4 Grammar Mistakes You Should Stop Making
Law students pride themselves on having an above-average grasp of grammar rules. We’re confident in our knowledge of the difference between there, they’re and their; we smugly correct Facebook statuses that misuse ‘your’. As law students we spend most of our time occupied with reading and writing and our future careers will be solely concerned with deriving meaning from single semicolons, so this grammar affinity makes sense.
But beyond the obvious, how well do you know your grammar rules? Would you be able to help out a friend, proofread a client letter or spot these mistakes in your own work?
Here are four grammar mistakes you should stop making…
1. Everybody take their seats
The subject in a sentence must agree with the verb. If the subject is a single thing, the verb must also be singular. This is easy with sentences like, “I am going to eat my hair if I have to read about Constitutional guarantees.” It doesn’t make sense to say, “I are going to eat my hair.”
This gets confusing when you come across subjects that are singular, but seem like they should be plural because they refer to more than one person, like ‘everyone’. The sentence should read, “everyone is sad because the assignment is difficult.” It doesn’t make sense to say, “everyone are sad.”
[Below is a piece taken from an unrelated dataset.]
{"compound": "ordered Mg0.875Zn0.125O", "space_group": "#10", "system": "+1.5% biaxial strain in the (010) plane", "method": "DFT (PBE)", "static εr": 13.4}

Similarly, the sentence, “everybody take their seats,” should read, “everybody take his or her seat.”
Because the subject is singular, the verb must also be singular.
2. Its just so easy
Apostrophes are used for two reasons. They show possession (“Kirby’s decision was in the minority”) and show that letters have been deleted from contractions (“I wouldn’t understand Constitutional Law if I hadn’t seen The Castle”).
Apostrophes should not be used to denote plurals. The sentence, “textbook’s make excellent doorstops,” is incorrect. This is relatively straightforward, but can get confusing when you bring ‘it’ into the mix.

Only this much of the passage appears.